EMDROS2LAF reference

Caution

LAF-Fabric has a successor: Text-Fabric. LAF-Fabric stays around in order to run legacy notebooks. It is recommended to use Text-Fabric for new work.

../_images/etcbc2laf.png

Description

EMDROS2LAF is a package that can convert EMDROS databases into LAF resources. It is assumed that the EMDROS database is organized in the ETCBC way.

Usage

There is an example script in the top level laf-fabric directory, called lf-convert.py. It can be called as follows:

python lf-convert.py [--raw] [--validate] [--fdecls-only] --source source --parts [Part]*

where * source is the name of a data source, corresponding to a subdirectory of the laf-fabric-data directory, * and part is monad, section, lingo, all, none.

Transforms the ETCBC database into a LAF resource. Because of file sizes, not all annotations are stored in one file. There are several parts of annotations: monads (words), sections (books, chapters, verses, etc), lingo (sentence, phrase, etc)

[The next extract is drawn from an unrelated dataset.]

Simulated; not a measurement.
{"film": "amorphous InGaZnO₄", "defect": "an oxygen vacancy", "method": "Plane-wave PAW DFT in VASP 6.6.1, with the potentials In_d, Ga_d_GW, Zn, O and H, at 450 eV, in a periodic amorphous cell of about 72 metal atoms, made self-consistent at the one k-point (¼, ¼, ¼). Each run begins with a rough one in PBEsol, which in a charged cell gives a BRMIX warning, as it starts from neutral atoms. Every run is a single point at a structure that r²SCAN relaxed in our DFT code, in a cell that a learned potential had quenched. A defect's structure is a minimum from a search about one site. It needn't be the lowest there, nor its charge the stable one. The cell has one defect for about 100 O, and a uniform background cancels any charge. Its O are matched to the perfect film's by the least movement, which also names any vacant site, and a distance from the defect is from the nearest of that site and its H. The O K edge is the absorption of X-rays by one O's 1s electron, in the dipole approximation, as the mean of three polarisations. The cell is made self-consistent, without spin, with a whole 1s electron or half of one taken from that O and from the cell, in the meta-GGA r²SCAN or LAK. With that density held, the empty levels are found at four special k-points. A line's energy is its level, plus the cost in total energy of the whole hole in the same functional, plus one constant for each method, which puts crystalline ZnO's highest peak at 537.6 eV, the median of seven published spectra, which span 1.1 eV. Lines are Gaussians, 1 eV wide at half height, and there are no vibrations or excitations of a second electron. Everything is for 528 to 548 eV. The edge is where the cross-section first reaches 0.25 Mb, the mean energy is weighted by it, and a peak is a maximum that stands out by 3% of the highest. An initial-state shift is the depth of r²SCAN's 1s level with no hole, less the mean in the perfect cell. For that, the levels of the half of the atoms that lie furthest from the defect are aligned with the perfect cell's. The O is the hydroxyl's, or at a vacancy the one within 4 Å whose level the vacancy changes most, up or down. It's compared with the O at the same site of the perfect film. A film's spectrum would be the mean over all its O. In, Ga and Zn count as bonded to O within 2.65, 2.35 and 2.5 Å, and to H within 2.45, 2.2 and 2.25, and H to O within 1.3.", "film's_making": "The film is modelled by 8 cubic, periodic and stoichiometric cells of 168 atoms, with no surface and no hydrogen of their own. A learned potential cooled each from a melt, at 10 K/ps from 1,900 to 700 K, at no pressure. r²SCAN relaxed the cells to zero pressure, though a cube keeps a shear stress of about 1 GPa, and aged them: it put a vacancy (neutral, and +2) or a proton at each O, or a hydride beside each metal atom, relaxed, undid that and relaxed again, and kept any form that was over 0.04 eV lower with no O–O or metal–metal bond. A wider search can still find lower ones. A sputtered or ALD film isn't made so, and its structure may differ.", "known_errors": "At three sites in r²SCAN with a whole hole, a 3×3×3 mesh in place of the four k-points changed the cross-section by 1% on average, and moved the edge and peaks by at most 0.1 eV, though a faint peak can come or go. No larger cell was tried, and no second code has repeated a spectrum.", "lab_check": "Six measured peaks of crystalline β-Ga₂O₃, In₂O₃ and Mg(OH)₂ were compared with our nearest ones. On the scale that we had fixed beforehand, from the highest peaks of ZnO and MgO, r²SCAN's with a whole hole were 1.0 eV off on average, or 30% of the peaks' spacing, which misses our bar of 15%. That matched different peaks of MgO, so after seeing the spectra we set the scale here on ZnO alone. On it the miss is 0.5 eV (15%) with a whole hole in either functional, which is no fresh test. Half a hole does as well on the oxides, but gives no separate first peak in the hydroxide. The heights weren't checked, and we found no measured spectrum of a film like these or of a defect.", "series": "O K edges: oxygen vacancies in amorphous InGaZnO₄", "cell": {"name": "cell 8, site 126", "atoms_with_no_defect": "In24 Ga24 Zn24 O96", "side_Å": 12.92, "film's_density_g/cm³": 5.84}, "charge": "+2", "metals_about_the_vacant_site_in_the_perfect_film": "GaZn2", "atoms_within_4_Å_of_the_defect_or_described_below,_by_their_numbers_in_this_cell,_xyz_in_Å": "the vacant site: 0.00 0.00 0.00; O 83: 0.49 0.80 -1.67; Zn 66: 0.39 -1.33 -1.43; Zn 56: 1.60 1.24 -0.25; O 87: 1.40 -1.17 1.77; Ga 43: -0.25 -0.80 2.45; O 127: -1.64 -1.56 1.55; O 88: -0.44 0.97 2.57; Ga 33: -1.26 0.86 -2.43; O 73: -1.36 -1.00 -2.34; O 148: 0.29 -2.95 -0.36; O 144: 1.91 2.11 1.41; O 108: 3.28 0.16 -0.14; O 143: -2.17 2.18 -1.65; O 94: 1.84 -1.21 -2.78; In 18: 3.01 0.06 2.21; O 113: -3.33 1.15 1.24; Ga 37: 0.72 2.38 2.86; Zn 61: -2.09 2.03 2.44; In 17: 1.51 -3.21 1.39; Zn 53: -1.41 -3.44 0.83; Zn 52: -2.80 -2.23 -1.76", "about_this_form": ["The film doesn't go back once this defect is undone, so its changes include a lasting rearrangement."], "O": "atom 83", "is": "the most changed O within 4 Å", "neighbours_(and_how_many_O_each_metal_has)": "Zn at 1.85 Å (3 O), Ga at 1.92 Å (4 O), Zn at 2.14 Å (4 O), In at 2.41 Å (6 O)", "from_the_defect_Å": 1.92, "in_the_perfect_film": "Ga at 1.86 Å (4 O), Zn at 1.93 Å (4 O), In at 2.11 Å (5 O)", "moved_from_there_Å": 0.85, "initial-state_shift_in_r²SCAN_eV": 0.35, "of_which_the_change_from_the_perfect_film_eV": 0.92, "absorption_in_the_perfect_film": {"cross-section_in_Mb_at_every_0.5_eV_from_528_eV": {"r²SCAN, whole hole": "0.00 0.00 0.00 0.00 0.01 0.04 0.10 0.23 0.43 0.66 0.80 0.74 0.65 0.66 0.71 0.75 0.85 0.85 0.72 0.67 0.70 0.67 0.59 0.51 0.45 0.41 0.41 0.42 0.44 0.45 0.47 0.48 0.46 0.49 0.53 0.54 0.54 0.48 0.41 0.40 0.42", "r²SCAN, half a hole": "0.00 0.00 0.00 0.01 0.03 0.07 0.15 0.26 0.42 0.63 0.76 0.72 0.65 0.67 0.72 0.79 0.92 0.94 0.87 0.88 0.88 0.82 0.76 0.66 0.56 0.50 0.49 0.52 0.52 0.53 0.54 0.54 0.55 0.57 0.62 0.66 0.61 0.51 0.47 0.49 0.51", "LAK, whole hole": "0.00 0.00 0.00 0.00 0.01 0.04 0.11 0.27 0.48 0.69 0.75 0.66 0.61 0.65 0.71 0.78 0.85 0.78 0.67 0.64 0.66 0.63 0.56 0.48 0.43 0.40 0.41 0.42 0.43 0.44 0.47 0.48 0.46 0.49 0.52 0.54 0.53 0.46 0.39 0.38 0.40"}, "peaks_in_eV_(and_Mb)": {"r²SCAN, whole hole": "533.0 (0.80), 536.2 (0.88), 545.7 (0.55)", "r²SCAN, half a hole": "533.1 (0.77), 536.3 (0.95), 545.5 (0.66)", "LAK, whole hole": "532.8 (0.76), 536.0 (0.85), 545.7 (0.54)"}, "edge_eV": {"r²SCAN, whole hole": 531.56, "r²SCAN, half a hole": 531.44, "LAK, whole hole": 531.45}, "mean_energy_eV": {"r²SCAN, whole hole": 538.95, "r²SCAN, half a hole": 539.15, "LAK, whole hole": 538.9}}, "absorption_with_the_defect": {"cross-section_in_Mb_at_every_0.5_eV_from_528_eV": {"r²SCAN, whole hole": "0.00 0.00 0.00 0.00 0.00 0.01 0.04 0.11 0.29 0.67 1.11 1.19 0.93 0.66 0.51 0.55 0.63 0.67 0.70 0.72 0.70 0.65 0.62 0.55 0.51 0.54 0.54 0.50 0.50 0.57 0.64 0.64 0.55 0.49 0.42 0.36 0.35 0.36 0.36 0.34 0.31", "r²SCAN, half a hole": "0.00 0.00 0.00 0.00 0.00 0.02 0.06 0.13 0.28 0.58 1.04 1.33 1.11 0.70 0.58 0.64 0.67 0.69 0.71 0.77 0.82 0.87 0.81 0.71 0.68 0.67 0.62 0.59 0.61 0.67 0.77 0.76 0.69 0.60 0.49 0.45 0.44 0.44 0.43 0.39 0.38", "LAK, whole hole": "0.00 0.00 0.00 0.00 0.00 0.02 0.07 0.17 0.42 0.84 1.16 1.06 0.78 0.57 0.49 0.54 0.59 0.62 0.63 0.65 0.64 0.61 0.59 0.54 0.51 0.54 0.53 0.50 0.51 0.58 0.64 0.62 0.54 0.48 0.41 0.35 0.33 0.34 0.34 0.32 0.30"}, "peaks_in_eV_(and_Mb)": {"r²SCAN, whole hole": "533.3 (1.21), 537.6 (0.72), 543.2 (0.65)", "r²SCAN, half a hole": "533.5 (1.33), 538.5 (0.87), 543.2 (0.78)", "LAK, whole hole": "533.1 (1.17), 537.7 (0.66), 543.2 (0.64)"}, "edge_eV": {"r²SCAN, whole hole": 531.92, "r²SCAN, half a hole": 531.92, "LAK, whole hole": 531.71}, "mean_energy_eV": {"r²SCAN, whole hole": 538.8, "r²SCAN, half a hole": 539.06, "LAK, whole hole": 538.71}}, "change_from_the_perfect_film_eV": {"edge": {"r²SCAN, whole hole": 0.36, "r²SCAN, half a hole": 0.48, "LAK, whole hole": 0.27}, "mean energy": {"r²SCAN, whole hole": -0.15, "r²SCAN, half a hole": -0.09, "LAK, whole hole": -0.19}}, "run_times": ["r²SCAN ground state, with core levels and field gradients, in VASP, 2 runs (167 to 168 atoms): 492 to 657 s each on 16 vCPUs (AMD EPYC).", "r²SCAN single point with a core hole, and its absorption at that density, in VASP, 2 runs (167 to 168 atoms): 1,826 to 3,759 s each on 16 vCPUs (AMD EPYC, Intel Xeon).", "r²SCAN single point with half a core hole, and its absorption at that density, in VASP, 2 runs (167 to 168 atoms): 1,673 to 2,411 s each on 16 vCPUs (AMD EPYC).", "LAK single point with a core hole, and its absorption at that density, in VASP, 2 runs (167 to 168 atoms): 2,035 to 2,120 s each on 16 vCPUs (Intel Xeon).", "LAK ground state, with core levels and field gradients, in VASP, 2 runs (167 to 168 atoms): 723 to 1,145 s each on 16 vCPUs (AMD EPYC)."]}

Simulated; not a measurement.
{"material": "P6₃/mmc Al₅C₃N(0001) on I4/mmm OsAl₂(101)", "family": "junctions of semiconductors and insulators", "design": {"substrate": "OsAl2", "film": "Al5C3N", "fit": 1}, "method": "One abrupt interface between two stoichiometric slabs in vacuum, at 0 K, with the film strained to the substrate. Indices are on the axes of each space group's standard setting. Each crystal was relaxed beforehand in r²SCAN+rVV10 in VASP. The learned potential PET-MAD ranked its faces and endings, and with D3 chose the arrangement, and but for magnetic metals and some other magnets set the film's thinning and inner displacements and each slab's far face, which DFT holds as they are. r²SCAN+rVV10 in our DFT code (PAW, 480 eV, dipole correction) relaxed up to 6 Å on each side of the interface, and the same atoms of each slab alone, for up to three pairs of endings. The values are those of the pair with the highest work of separation less the cost of its two cuts, which is the potential's less what the bare slabs gain in DFT. Band edges are those of the unstrained bulk crystals in HSE06, plus any spin–orbit shift from r²SCAN in VASP, lined up by the atoms' potentials in each slab's middle, and followed to the interface along any field there.", "check_against_measurements": {"summary": "The valence offsets were compared with published measurements on 103 pairs, whatever face was measured, and the conduction offsets on 40, many of them derived from measured gaps. They were 0.91 and 0.93 eV off (root mean square). Half of the valence offsets were within 0.38 eV, but 19 missed by over 1 eV, and the worst by 3.9 eV. Sorted afterwards, those with a face that is said to be made neutral by a partly filled plane, or with a warning of a field, did no better than predicting no change, and those with a gap of over 6 eV were about 1.2 eV off. The work and the dipole are unchecked. About a fifth of the library was added after this comparison: most of its magnets, ordered alloys and semimetals, every crystal of over 24 atoms, and those with Pr, Nd or a noble gas.", "properties": {"valence offset": {"bar": "missed, with a mean error in a change of 0.92 eV, against a bar of 0.35 and 1.76 for predicting no change", "least_change_taken_as_resolved": "0.95 eV"}, "conduction offset": {"bar": "missed, with a mean error in a change of 0.70 eV, against a bar of 0.35 and 1.42 for predicting no change", "least_change_taken_as_resolved": "0.95 eV"}}}, "known_limit": "Our DFT code often warns that a k-mesh, which is shifted off Γ, lacks the crystal's symmetry. For 107 bulk crystals with that warning, the HSE06 gaps were within 0.1 eV of VASP's. Its effect on the slabs is untested.", "warnings": ["Nothing tests how far the two crystals would react in time, or whether this interface could be grown. Other faces, endings or oxygen contents can give very different values."], "caution": "Some of these results are doubtful; see the notes after them.", "substrate": {"formula": "OsAl2", "space_group": "I4/mmm", "lattice_lengths_A": [3.149, 3.149, 8.285], "face": "(101)", "cells_in_the_ending": 1, "outer_planes_before_relaxing": "Al, Os at 1.0 Å, Al at 2.0 Å, Al at 2.9 Å", "on_the_relaxed_bare_face": "each element's outermost atom lies at a depth of 0.0 Å for Al and 1.0 Å for Os", "hse06_gap_eV": 1.03, "r2scan_rvv10_gap_without_spin_orbit_coupling_eV": 0.5, "spin_orbit_coupling_included": true, "bare_ionisation_energy_eV": 4.53, "bare_electron_affinity_eV": 3.5}, "film": {"formula": "Al5C3N", "space_group": "P6_3/mmc", "lattice_lengths_A": [3.322, 3.322, 20.757], "face": "(0001)", "cells_in_the_ending": 1, "outer_planes_before_relaxing": "AlC, Al at 2.2 Å", "on_the_relaxed_bare_face": "each element's outermost atom lies at a depth of 0.0 Å for Al, 0.2 Å for C and 8.3 Å for N", "note": "The lattice lengths are the unstrained crystal's, and the bare levels the strained film's.", "hse06_gap_eV": 2.3, "r2scan_rvv10_gap_without_spin_orbit_coupling_eV": 1.8, "spin_orbit_coupling_included": false, "bare_ionisation_energy_eV": 5.11, "bare_electron_affinity_eV": 2.81}, "fit": "7 cells of Al₅C₃N(0001) on 5 of OsAl₂(101), with [1-540] along [10-1], in 69.8 Å² and 246 atoms; the film is strained by +3.4% and +0.8% in the plane and −0.8% along its normal", "values": {"valence_offset_eV": -1.82,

If –raw is given , a fresh export from the EMDROS database is made. For each part there is a separate export.

If –validate is given, generated xml files will be validated against their schemas.

If –fdecls-only is given, only the feature declaration file is generated.

The conversion is driven by a feature specification file. This file contains all information about objects, features and values that the program needs. The division into parts, but also the mapping to ISOcat is given in this file.

Input

The main input for the program is an EMDROS database, from which data will be exported by means of MQL queries. For every part (monad, section, lingo) an mql query file is generated, and this query is run against the database. The result is a plain text file (unicode utf8) per part.

Output

This is what the program generates:

The main output are annotation files plus a primary data file. And there are descriptive headers. The primary data file is a plain text file (unicode utf8) containing the complete underlying text of the database in question. There is some chunking into books, chapters and verses, only by means of newlines. No section indications occur in the primary text. This file is obtained from a few text-carrying features present in the database.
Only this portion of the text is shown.